While he was executive vice president at the University of Pennsylvania, Fry said he worked with the surrounding Philadelphia neighborhood to bolster safety watch programs and increase off-campus patrols.

When he arrived at Franklin & Marshall, he said he saw a "broken-down neighborhood" that was inviting for potential criminals. Fry has tried to spur economic development in the area. He helped institute a homebuyer initiative program for local residents and is providing some students in the class of 2009 the option of signing four-year leases to live in apartments just off campus -- with the thought that long-term neighbors have a more vested interest in keeping their surroundings safe.

“If you don’t combat deterioration, you don’t combat a high-crime area,” Fry said. “Policing helps, but in the end, give people amenities and choices. More people watching over the streets mean that the bad guys tend not to prey there.”

Fry said before worrying about the surrounding neighborhood, colleges need to first make sure their own campus is secure. Kevin Kruger, associate executive director at the National Association of Student Personnel Administrators, said many colleges have beefed up security since Sept. 11, adding 9-1-1 call boxes and increasing lighting. Airport-like security inside classroom buildings isn't the norm, but colleges bring out the apparatus for special events.

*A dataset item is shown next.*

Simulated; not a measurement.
{"formula": "Ag2NpI6", "space_group": "R3", "property": "magnetic ordering temperature, exchange couplings and magnons", "method": {"name": "r²SCAN+rVV10 fit to collinear orders' energies, with a classical Monte Carlo", "program": "The DFT code and UppASD 6.0.2", "known_error": "Our tests had too few crystals with such spins to give its error."}, "notes": ["These values belong to the calculated collinear order, which may well not be the real one, and another order would have others.", "The couplings are from the energies of collinear orders, with the relaxed crystal held. 10 runs were made, in cells of up to 36 atoms. The k-meshes have 16 to 32 points.", "The Curie–Weiss temperature is much rougher than an ordering temperature, and can have the wrong sign where couplings compete.", "With the same couplings, quantum spins S would have mean-field and Curie–Weiss temperatures (S + 1)/S times as large as these classical ones.", "The remaining notes are on the crystal's structure and ground state.", "A partly filled 5f shell has several states in r²SCAN, and a calculation can end in one that is up to 0.1 eV per atom above the lowest, with another gap and another ranking of the magnetic orders.", "The ground state's moments on neptunium are the spins alone, without the orbital moments that spin–orbit coupling brings. The real moments on neptunium, and their order, may be quite different, or they may vanish.", "r²SCAN puts the filled 5f levels of neptunium too high and the empty ones too low, so the real gap may be much wider than r²SCAN's, as it was by 1.5 to 2 eV in our tests of three dioxides.", "r²SCAN+rVV10 can choose the wrong magnetic order, or give one to a crystal that really has none."], "caution": "Some of these results are doubtful; see the notes after them.", "structure": {"cell": {"a": 7.332, "c": 20.896}, "sites": [["Ag", "3a", 0, 0, 0], ["Ag", "3a", 0, 0, 0.1617], ["Np", "3a", 0, 0, 0.3314], ["I", "9b", -0.0062, 0.6527, 0.0821], ["I", "9b", -0.0009, 0.3367, 0.9139]], "relaxed_in": "r²SCAN+rVV10", "starting_structure": "a calculated one from the Open Quantum Materials Database"}, "values": {"neel_temperature_K": null}, "ground_state": {"method": "r²SCAN+rVV10", "program": "dft", "energy_above_hull_meV_per_atom": 0, "magnetic_order": "antiferromagnetic", "kind_of_order_is_decided_in_this_method": false}, "notes_on_the_results": {"notes": ["The fit is too poor for any of the figures below to be given as a value. Such a misfit comes from couplings of more than two spins, from orbitals that are filled differently in different orders, or from longer couplings than could be fitted.", "They are fitted to E = −Σ J e·e over pairs of unit vectors, so a positive J favours parallel spins. There are 2 couplings, out to 8.2 Å, which take in those of longer bonds. Of the couplings, 1 is too small to tell from none, and taken as none. The fit misses the energies by 110 meV per spin, where those energies span 390 meV per spin. The spins are Np 3.0 μB, by the orders' net moments. Spin–orbit coupling is left out, and the functional describes the f moments of Np badly, so what follows may be far from the truth.", "The chief couplings in meV, each with the first atom's number of such neighbours and how their spins lie: Np–Np +25.7 (6 at 8.15 Å, 33% opposed).", "All of one atom's couplings add up to: Np +51.4 meV. In such a sum each counts as positive where it favours this order. In the model, parallel spins lie 51 meV per spin below this order, with the structure held.", "Cooled in UppASD, the model ends in another collinear order, 51 meV per spin below this order. That gain is 66.7% of the cooled state's energy. In that state the Np–Np pairs at 8.15 Å that are opposed in this order have a mean cosine of +1.00. The gain is under twice what the fit misses its own energies by, so it doesn't show which state is really lower.", "In a classical Monte Carlo (UppASD) the cooled state orders at 430 K, against 596 K in mean field. That state isn't the collinear order that was calculated. The order's stiffness depends on distant couplings, which stand in for all longer ones, so the Monte Carlo's figure is rough. The Curie–Weiss temperature is +596 K for these classical spins.", "The remaining notes are on the crystal's structure and ground state.", "The crystal's relaxation moved far from the starting structure.", "The crystal's strongest bonds, judged by their lengths, formed layers before its relaxation, and now form a three-dimensional network.", "The magnetic order is undecided, since the lowest states are too close to rank with confidence.", "The gap depends on the order: in r²SCAN+rVV10 and on the same k-points, another state, with a net moment of 3.0 μB per formula unit, has a gap that is 0.07 eV narrower.", "The ground state's band edges weren't searched for again with spin–orbit coupling, so its gap with that may be too wide."]}, "run_times": {"this_property": ["r²SCAN+rVV10 single point, 10 runs (spin-polarised): from 2.3 min (18 atoms, 32 k-points) to 46 min (36 atoms, 18 k-points) on 16 vCPUs (Intel Xeon), summing to 3.0 h.", "UppASD, classical Heisenberg Monte Carlo temperature scan with the model's ground state (2 spins and 6 couplings per cell, supercells of some thousands of spins): 22 s on 16 vCPUs (Intel Xeon).", "Together these used 48 vCPU-hours."]}}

“The idea of having metal detectors on campus is nothing new,” Kruger said. “When you have an event, particularly one that’s going to attract people from off campus, it’s commonplace to have stringent security.”

Kruger said he doesn’t see the increased security as an assault on student freedom. “The institution has to protect the welfare of students,” he said. “If that means bag searches, pat-downs or metal detectors, so be it. That’s the environment in which we live. It’s hard to make a privacy case when you are balancing the needs of a larger population.”

Neither the University of Pittsburgh nor Carnegie Mellon University, colleges that are within miles of Duquesne, said they plan on making changes to their security policies because of the incident.

Lieut. John Race, assistant director of security at Carnegie Mellon, said he considers it an isolated incident. “I’m surprised we have had as little outcry as we have on campus,” he said. “It’s unsettling, but nothing has changed. There are a lot of universities in the middle of cities that haven’t had any problems, are we are one of them.”

Race said the university does not use metal detectors unless it suspects that a group coming from off campus might be armed. John Fedele, a spokesman for the University of Pittsburgh, said portable detectors can be used for events that involve prominent figures. 

Kruger said student affairs officials and campus police try to find a middle ground when it comes to security. He said if there are disagreements, it's sometimes police seeking more stringent measures, and student affairs personnel worrying that they will negatively affect the student experience.